A blogger named Shawn Blanc who writes at The Fight Spot that I have just begun reading wrote a great post today. It is a post for those who long to be God’s hands, feet, eyes, ears, mind and heart to the world, but feel like they lack leadership ability, maturity in God and knowledge of His Word. And as Shawn says, “The Western Church has told them they ought to graduate seminary and be a youth pastor for six years before they can really get going. But that doesn’t work for everyone.” He goes on to share some great wisdom from Psalm 119:

If you open up the word to the book of Proverbs Psalms, David lays out the secret to wisdom, understanding and leadership ability. It’s called spiritual hunger. It’s a road to leadership ability, maturity in God and knowledge of the Word that all can take. The greatest king Israel has ever had tells us how him and God did it:

“You, through Your commandments, make me wiser than my enemies; for they (Gods commandments) are ever with me. I have more understanding than all my teachers, for Your testimonies (the Bible) are my meditation. I understand more than the ancients (past leaders), because I keep your precepts.”

Psalm 119 is the poor man’s psalm. It’s a psalm for those of us who are desperate for maturity and understanding and wisdom from God but have no means to get it. We are poor and helpless.
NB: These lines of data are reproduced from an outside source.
## Cu3TaTe4 (P-43m)
DD-r2SCANH with spin-orbit coupling results
theoretical band-gap energy: 1.70 eV

## SnSO4 (Pnma)
DFT-HSE06 results
formation enthalpy: -1.39 eV/atom
lab value: formation enthalpy = -887 kJ/mol

## orthorhombic Li₂KSb (Pmmn)
DFT-HSE06 results
average volume per atom: 27.5 Å3/atom

## Sr3SnSeS3 (R3m)
DFT-HSE06 results
theoretical direct band gap: 1.69 eV
theoretical band gap including spin-orbit coupling: 1.58 eV
calculated density: 4.07 g/cm^3
energy relative to competing phases: 24 meV/atom

## cubic Th₂PoTe (Fm3̄m)
anisotropic Eliashberg theory in PBEsol results
critical temperature within the anisotropic Migdal–Eliashberg formalism: 0.0 K

## monoclinic CNOF₅ (Pm)
rev-vdW-DF2 results
magnetization M: 0.00 Bohr magnetons per atom

## orthorhombic SbBr₃ (P2₁2₁2₁)
r2SCAN+D3 results
magnetization M: 0.00 Bohr magnetons per atom

## NaMgH3 (Pm-3m)
DFT-r2SCAN results
calculated density: 1.49 g/cm^3
energy relative to competing phases: 18 meV/atom
crystal binding energy relative to isolated atoms: 2.24 eV/atom

## Ti2TcPd (Fm-3m)
DFT-PBE results
formation enthalpy: -0.54 eV/atom

## trigonal In₂Pd₃Ti (P3̄m1)
DFT-r2SCAN results
formation enthalpy: -0.60 eV/atom

## tetragonal Ni₂LiNaGe₂ (P4mm)
DFT-r2SCAN results
magnetization M: 0.00 Bohr magnetons per atom

## Zr3N2S (P63/mmc)
r2SCAN+rVV10, for the best-conducting or the mean polarisation results
remark: above a zero of ε1 at 0.39 eV that is too damped to count
lowest plasmon energy (best-conducting or mean polarization): 15.71 eV

## dolomite-type CaSnB₂O₆, gap: HSE06, wavelength: 589, thickness: 500
r2SCAN with independent particles and HSE06's gap results
IPA optical dielectric constant: 2.97

## cubic GaRhGe (F4̄3m), wavelength: 800, thickness: 10
PBEsol, for the best-conducting or the mean polarisation results
lowest plasmon energy (best-conducting or mean polarization): 18.21 eV

## monoclinic Ta₄Ba₅S₁₅ (C2/m)
the Wannier-Mott model (on r2SCAN's masses and permittivity) results
Wannier-Mott exciton radius: 8.3 angstrom
Wannier-Mott exciton binding energy: 0.120 eV

## tetragonal Rh₂SrSbAs (I4mm)
PBEsol with the coupling to phonons results
Sommerfeld coefficient: 10.92 mJ/(mol K²)

## Li7Rh (Fm-3m)
DFT-PBEsol results
magnetization M: 0.00 Bohr magnetons per atom

## rhombohedral USr₃O₆ (R3), temperature: 300
Boltzmann equation in PET-OMat, on a structure that the potential relaxed and DFT didn't results
Tr(κL)/3 at room temperature (BTE, ML interatomic potential): 2.72 W m⁻¹ K⁻¹
lattice thermal conductivity along the most conductive direction at room temperature from the Boltzmann transport equation with a machine-learned potential: 3.03 W m⁻¹ K⁻¹
min. principal κL (300 K, BTE, MLIP): 2.08 W m⁻¹ K⁻¹
anisotropy factor κ_lat(max)/κ_lat(min) at room temperature from the BTE with MLIP force constants: 1.46
orientation-averaged phonon thermal conductivity at room temperature excluding phonon-isotope scattering (BTE with MLIP force constants): 2.72 W m⁻¹ K⁻¹
mean frequency-normalised phonon linewidth at room temperature from MLIP-based Boltzmann transport: 4.0 %

## rhombohedral AuRh₃Ba₂ (R3̄m)
r2SCAN+rVV10 results
calculated density: 10.45 g/cm^3
crystal binding energy relative to isolated atoms: 4.63 eV/atom
DOS at the Fermi level: 0.48 per eV per atom

## tetragonal AlMgGe (P4/nmm)
DFT-r2SCAN results
hyperbolic bandwidth: 0.00 eV
metric chroma (C*): 17
lightness L*: 73
red–green coordinate a*: 7
b* color value (+ yellow, − blue): -16
smallest eigenvalue of the plasma frequency tensor: 5.01 eV

## ThRhBi (F-43m)
DFT-r2SCAN results
theoretical direct band gap: 0.68 eV

## Tc5ZnGa3Si6 (P-1)
DFT-r2SCAN results
formation enthalpy: -0.46 eV/atom

## Y2(CO3)2(SO4) (C2/c)
the static χ⁽²⁾, static, by perturbation theory results
static SHG d_max (parallel polarizations): 0.00 pm/V
static powder d_eff: 0.00 pm/V

## La6YTh (P3m1)
PBEsol with the coupling to phonons results
Sommerfeld coefficient: 73.33 mJ/(mol K²)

We ran DFT-LDA on NbHfC₂ (No. 227) (remark: doubtful: it includes the strain energy of another functional's geometry) and found that its total energy with respect to the P4/mmm-ordered phase is -17.80 meV per atom. We ran PET-OMAD-S (machine-learned potential) on ScGaN2 (R-3m) and found that its total energy with respect to the P4/mmm-ordered phase is -58.90 meV per atom. When ordered Sc₀.₅Al₀.₅N (No. 74) is calculated with DFT-LDA, the total energy with respect to the P4/mmm-ordered phase is -54.73 meV per atom. We ran HSEsol on PbSnS₂ (No. 74) (remark: doubtful: it includes the strain energy of another functional's geometry) and found that its total energy with respect to the P4/mmm-ordered phase is 3.290 meV per atom. We ran DFT (PBE) on SnCsI₂Br (No. 123) (ordered, space group Pmmm) (remark: doubtful: it includes the strain energy of another functional's geometry) and found that its total energy with respect to the P4/mmm-ordered phase is -0.082 meV per atom. We ran HSE06 hybrid DFT on CsPbBr2I (Imma) (C2/m order) (remark: doubtful: it includes the strain energy of another functional's geometry) and found that its total energy with respect to the P4/mmm-ordered phase is 1.680 meV per atom. When ScYN₂ (No. 74) is calculated with DFT-LDA (remark: doubtful: it includes the strain energy of another functional's geometry), the total energy with respect to the P4/mmm-ordered phase is -18.76 meV per atom. We ran WC on CrNbN2 (Fd-3m) (remark: doubtful: it includes the strain energy of another functional's geometry) and found that its total energy with respect to the P4/mmm-ordered phase is 13.50 meV per atom. When NbTaHf₂C₄ (No. 139) is calculated with MS2 (remark: doubtful: it includes the strain energy of another functional's geometry), the total energy with respect to the P4/mmm-ordered phase is 5.912 meV per atom. We ran PBE+D3(BJ) on ordered Al₀.₅In₀.₅ (No. 227) (remark: doubtful: it includes the strain energy of another functional's geometry) and found that its total energy with respect to the P4/mmm-ordered phase is 12.13 meV per atom. We ran revPBE+D3(BJ) on MgCaO₂ (No. 74) (remark: doubtful: it includes the strain energy of another functional's geometry) and found that its total energy with respect to the P4/mmm-ordered phase is -35.84 meV per atom. We ran r2SCAN meta-GGA on Li2BrCl (Fd-3m) and found that its total energy with respect to the P4/mmm-ordered phase is -5.532 meV per atom.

Calculated properties

## orthorhombic Al₄InP₃Sb₂ in Imm2, no. 44
r²SCAN+rVV10 results
remark: doubtful: it includes the strain energy of another functional's geometry
ΔH_mix relative to In₅P₃Sb₂ (Imm2) and Al₅P₃Sb₂ (Imm2): 12.02 meV per atom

First-principles data

Crystal & Symmetry & Case & Theory & Remark & Result \\
\hline
Sc2SbS(11-20) slab & R-3m, No. 166 & t_film = 9.5 Å & HSEsol+SOC & doubtful: it includes the strain energy of another functional's geometry & specific surface energy 1.03 J m-2 \\
Sr2UCoO6 & Fm-3m & - & PBEsol & - & bulk modulus B 139 GPa \\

{"compound": "BeGePAs", "space_group": "I2_12_12_1", "method": "HSE03", "B0 [GPa]": 84}
{"compound": "Nb10CoRh", "space_group": "C2/m", "method": "PET-OMat-S (machine-learned potential)", "remark": "without LO-TO splitting", "maximum zone-center phonon frequency (no LO-TO splitting) [cm⁻¹]": 239}
{"compound": "MgCu2GeSe4", "space_group": "I-42m", "system": "-3% uniaxial strain along [001]", "method": "r²SCAN", "strain energy Es [meV atom⁻¹]": 2.602, "σ (uniaxial, tension positive) [GPa]": -1.194}
{"compound": "Zr2TiPt3GeSi2", "space_group": "Imm2", "method": "PBEsol+DMFT", "maximum dynamically screened moment of a d shell in the paramagnetic state [Bohr magnetons]": 0.051, "highest instantaneous on-site magnetic moment of the d electrons [Bohr magnetons]": 1.561}
{"compound": "NaSnI3", "space_group": "Cmc2_1", "method": "r2SCAN+rVV10", "heat of formation [eV atom⁻¹]": -1.12}
{"compound": "Ca2Ag2SeTeF2", "space_group": "P4mm", "method": "PBE0", "average volume per atom [Å³/atom]": 19.8}
{"compound": "SrPbSSe", "space_group": "P4/mmm", "method": "WC", "average volume per atom [Å³/atom]": 27.6}
{"compound": "ZrIrBi", "space_group": "F-43m", "system": "on the lattice of ZrIrSb", "method": "HSE06", "calculated energy band gap [eV]": 1.40}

{"formula": "rutile MnF2", "sg": "P42/mnm", "observed": "shear modulus = 31.65 GPa (rutile, 300 K, Hill average of single-crystal constants, pulse ultrasonic), Poisson's ratio = 0.341 (rutile, 300 K, Hill average of single-crystal constants, pulse ultrasonic), C11 = 102.4 GPa (rutile, single crystal, 300 K, ultrasonic velocity), C12 = 78 GPa (rutile, single crystal, resonance frequency), C13 = 70.7 GPa (rutile, single crystal, 300 K, ultrasonic velocity)", "xc": "BLYP", "shear modulus (isotropic average) [GPa]": 27.6, "isotropic modulus of elasticity E [GPa]": 74.4, "isotropic Poisson's ratio": 0.347, "elastic tensor component C11 [GPa]": 94.9, "elastic tensor component C12 [GPa]": 71.2, "elastic tensor component C13 [GPa]": 64.5}
{"formula": "rock-salt lithium iodide", "observed": "shear modulus = 10.89 GPa (rock salt, single crystal, 295 K, Hill average of single-crystal constants, ultrasonic pulse), Young's modulus = 27.45 GPa (NaCl structure, polycrystal, 298 K, Voigt-Reuss-Hill average of single-crystal constants, from single-crystal elastic constants), Poisson's ratio = 0.264 (single crystal, 300 K), C11 = 28.5 GPa (300 K), C12 = 14 GPa (300 K)", "xc": "vdW-DF-cx", "shear modulus (isotropic average) [GPa]": 15.4, "isotropic modulus of elasticity E [GPa]": 37.7, "isotropic Poisson's ratio": 0.222, "elastic tensor component C11 [GPa]": 43.5, "elastic tensor component C12 [GPa]": 12.1, "elastic tensor component C13 [GPa]": 12.1}
{"formula": "In5CoCe", "sg": "#123", "xc": "LDA", "shear modulus (isotropic average) [GPa]": 48.6, "isotropic modulus of elasticity E [GPa]": 123, "isotropic Poisson's ratio": 0.263, "elastic tensor component C11 [GPa]": 153, "elastic tensor component C12 [GPa]": 48.4, "elastic tensor component C13 [GPa]": 56.0}
{"formula": "OsNaO3", "sg": "#62", "xc": "r2SCAN", "shear modulus (isotropic average) [GPa]": 100, "isotropic modulus of elasticity E [GPa]": 251, "elastic tensor component C11 [GPa]": 303, "elastic tensor component C12 [GPa]": 76.7, "elastic tensor component C13 [GPa]": 152, "elastic tensor component C44 [GPa]": 74.3}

UPuO4 in R-3m / r2SCAN+U / magnetic moment at the U site 1.04 μB / magnetic moment at the Pu site 4.37 μB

{"formula": "Ca2Nb2SnGe", "sg": "Cmcm", "xc": "r²SCAN", "density [g/cm³]": 5.394, "avg. NN distance rNN [angstrom]": 2.901, "lattice parameter a [angstrom]": 5.820, "unit-cell parameter b [angstrom]": 16.61, "cell parameter along the c axis [angstrom]": 5.827, "Ge–neighbour distance averaged over the 9 closest atoms [angstrom]": 3.000}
Calculations on Zn₃Se₂S (#9) with r²SCAN yield an elastic tensor component C11 of 120 GPa, an elastic tensor component C12 of 48.1 GPa, an elastic tensor component C13 of 39.7 GPa, an elastic tensor component C22 of 120 GPa, an elastic tensor component C23 of 39.9 GPa and an elastic tensor component C33 of 128 GPa.
With r²SCAN, we obtain for AuAsO₄ (#15) an elastic tensor component C44 of 15.9 GPa, an elastic tensor component C55 of 42.4 GPa, an elastic tensor component C66 of 22.9 GPa, an elastic tensor component C15 of -20.2 GPa, an elastic tensor component C25 of 8.1 GPa and an elastic tensor component C35 of -15.6 GPa.
Calculations on AuAgF₆ (#149) with r²SCAN yield an elastic tensor component C11 of 44.1 GPa, an elastic tensor component C12 of 26.8 GPa, an elastic tensor component C13 of 39.8 GPa, an elastic tensor component C33 of 73.4 GPa, an elastic tensor component C44 of 25.0 GPa and an elastic tensor component C15 of 7.5 GPa.
Calculations on AlPtDy (#62) with r²SCAN yield an elastic tensor component C44 of 68.9 GPa, an elastic tensor component C55 of 21.2 GPa and an elastic tensor component C66 of 38.3 GPa.
With r²SCAN+rVV10, we obtain for C8H16N2O12Se2V2 (P-1) an elastic tensor component C45 of -1.5 GPa, an elastic tensor component C46 of 1.6 GPa and an elastic tensor component C56 of 5.3 GPa.
With r²SCAN, we obtain for La9In2Al (P4/mmm) an elastic tensor component C11 of 58.9 GPa, an elastic tensor component C12 of 24.8 GPa, an elastic tensor component C13 of 25.1 GPa, an elastic tensor component C33 of 59.7 GPa, an elastic tensor component C44 of 24.9 GPa and an elastic tensor component C66 of 25.4 GPa.
Calculations on Zn₃Sr₂Ba (#123) with r²SCAN yield an elastic tensor component C11 of 45.6 GPa, an elastic tensor component C12 of 16.9 GPa, an elastic tensor component C13 of 16.5 GPa, an elastic tensor component C33 of 46.0 GPa, an elastic tensor component C44 of 19.2 GPa and an elastic tensor component C66 of 21.1 GPa.
Calculations on Cr2Ti7O17 (P-1) with r²SCAN+U yield an elastic tensor component C45 of 17.3 GPa, an elastic tensor component C46 of 16.9 GPa and an elastic tensor component C56 of -22.3 GPa.
With r²SCAN, we obtain for Ta2Nb5Pd (I4/mmm) an elastic tensor component C11 of 288 GPa, an elastic tensor component C12 of 141 GPa, an elastic tensor component C13 of 144 GPa, an elastic tensor component C33 of 293 GPa, an elastic tensor component C44 of 48.7 GPa and an elastic tensor component C66 of 46.2 GPa.
Calculations on Al₂Ag₄Sc₃ (#12) with r²SCAN yield an elastic tensor component C44 of 40.7 GPa, an elastic tensor component C55 of 40.5 GPa, an elastic tensor component C66 of 43.7 GPa, an elastic tensor component C15 of -24.7 GPa, an elastic tensor component C25 of -8.4 GPa and an elastic tensor component C35 of -17.3 GPa.
With r²SCAN, we obtain for Pd₂Zr₂Mg (#136) an elastic tensor component C11 of 154 GPa, an elastic tensor component C12 of 100 GPa, an elastic tensor component C13 of 106 GPa, an elastic tensor component C33 of 174 GPa, an elastic tensor component C44 of 44.3 GPa and an elastic tensor component C66 of 58.2 GPa.
With r²SCAN, we obtain for In₂Zn₄Sc₃ (#12) an elastic tensor component C46 of -3.9 GPa.
Calculations on ZrHfY₂As₄ (#10) with r²SCAN yield an elastic tensor component C46 of 29.7 GPa.
Calculations on PtSbS (P213) with r²SCAN yield an elastic tensor component C11 of 167 GPa, an elastic tensor component C12 of 79.8 GPa and an elastic tensor component C44 of 35.4 GPa.
Calculations on C₃H₇O₂N (#2) with r²SCAN+rVV10 yield an elastic tensor component C45 of 1.7 GPa, an elastic tensor component C46 of -0.6 GPa and an elastic tensor component C56 of 0.0 GPa.
With r²SCAN, we obtain for Au₃Yb₅ (#140) an elastic tensor component C11 of 78.1 GPa, an elastic tensor component C12 of 38.8 GPa, an elastic tensor component C13 of 43.5 GPa, an elastic tensor component C33 of 58.6 GPa, an elastic tensor component C44 of 22.1 GPa and an elastic tensor component C66 of 23.9 GPa.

Computed values

Calculations on BiLuPt in P4/nmm, No. 129 with PBE (remark: doubtful) yield a density of states within about 0.4 eV of the Fermi energy of 0.385 states/eV per atom.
{"compound": "Y2PSe", "space_group": "Pmmn, #59", "method": "r2SCAN", "atomic volume [A^3/atom]": 23.4}
{"compound": "CaRhF6", "space_group": "C2/m, #12", "method": "r2SCAN", "m*_DOS (electrons) [m_e]": 36, "electron effective density of states (Nc) at 300 K [cm^-3]": 5.4e+21, "splitting between the lowest CB and the next like-spin CB [eV]": 2.16, "m_h [m_e]": 15, "effective hole mass for density of states calculations [m_e]": 12, "effective valence band density of states (300 K) [cm^-3]": 1e+21}
{"compound": "Y2NiAl8", "space_group": "P4/mmm", "method": "r2SCAN", "real permittivity ε′ at 633 nm": 6.2, "ε_2 at 633 nm": 26}
{"compound": "Mn3Ir", "space_group": "P21/m, #11", "method": "r2SCAN", "average partial charge on manganese by Bader partitioning [e]": 0.53, "average partial charge on iridium by Bader partitioning [e]": -1.59}
{"compound": "Sc6NiCu5", "space_group": "Cmmm", "method": "r2SCAN", "bulk elastic modulus [GPa]": 99}
{"compound": "Mg2(O2)F5", "space_group": "Cmmm", "method": "r2SCAN", "smallest oxygen–oxygen separation d_min [Å]": 1.14, "shortest Mg–F bond length [Å]": 1.94}
{"compound": "VNi6Ga", "space_group": "P4/mmm, #123", "method": "r2SCAN", "CIE 1976 lightness": 87, "colour parameter a*": -2, "CIE 1976 b* coordinate": 3, "metric chroma C*_ab": 4}
{"compound": "ZrRh2Ag", "space_group": "P4/mmm, #123", "method": "r2SCAN", "atomic volume [A^3/atom]": 16.0}
{"compound": "RhIrZnAl", "space_group": "F-43m, #216", "method": "r2SCAN", "electronic density of states N(E_F) with SO coupling [per eV per atom]": 0.24, "E_coh (SOC) [eV/atom]": 4.93}
{"compound": "Ni9S8", "space_group": "Fm-3m, #225", "method": "r2SCAN+SOC", "spin magnetization μ₀M [T]": 0.22}
{"compound": "LiCeTe2", "space_group": "R-3m, #166", "method": "r2SCAN+rVV10 shifted to the HSE06 gap", "calculated absorption onset energy minus bandgap [eV]": 0.57, "energy at which direct absorption first reaches 10 per micrometre [eV]": 3.39, "linear absorption coefficient (direct transitions, 589 nm) [per μm]": 0.097, "ideal solar conversion efficiency of a 0.5 micron thick PV cell without phonon-assisted absorption [%]": 8.9}
{"compound": "C7H2NBr3", "space_group": "P21/m, #11", "method": "HSE06", "calculated bandgap energy [eV]": 3.97}
{"compound": "Y2Mn3Sb3O14", "space_group": "C2/m, #12", "method": "r2SCAN+U", "E_form [eV/atom]": -2.37}
{"compound": "NbFeRhPt", "space_group": "Pmmm", "method": "r2SCAN", "electric field gradient V_zz at Rh [×10²¹ V/m²]": -4.02, "η_Q(Rh)": 0.43}
{"compound": "La2Pd3ZnGa4", "space_group": "P-4m2, #115", "method": "r2SCAN", "average partial charge on lanthanum by Bader partitioning [e]": 1.59, "average partial charge on palladium by Bader partitioning [e]": -1.02, "average partial charge on zinc by Bader partitioning [e]": -0.17, "average partial charge on gallium by Bader partitioning [e]": 0.02}
{"compound": "Sc6AuIn5", "space_group": "Cmmm", "method": "r2SCAN", "elastic stiffness C44 [GPa]": 56.5, "elastic stiffness C55 [GPa]": 57.9, "elastic stiffness C66 [GPa]": 29.0}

The only place we have to turn is to the Bible. We have no incredible mentors. We don’t have amazingly Godly parents. We’re stuck cleaning toilets while the leaders are off in another room.

I remember feeling this way when I began ministry work almost 4 years ago. I was 23 and called to minister to people in positions of power in the American government. I remember thinking, “How the heck can I minister and lead THESE people?” Sure I could speak their language because I had a Political Science degree and worked with them for a year, but I had no “formal” training in pastoring or ministry at all…

Like Shawn, really the only thing I worked off of was my hunger for the Lord and His Words and love of those people to whom I ministered.

Now as I prep to begin seminary this fall to “train” to be a pastor, I am thankful for a beginning that was build solely on a love of God and people and not academia or knowledge and a deep down sense that my calling as a pastor was just that, a calling NOT based on a piece of paper that says Master of Divinity on it. And as I begin a new season of preparation I hope that doesn’t change, I hope my focus remains on growing as a child of God first and growing in the wisdom of the Lord first and developing as a leader of God’s people first, rather than simply becoming a seminary student studying for another career move.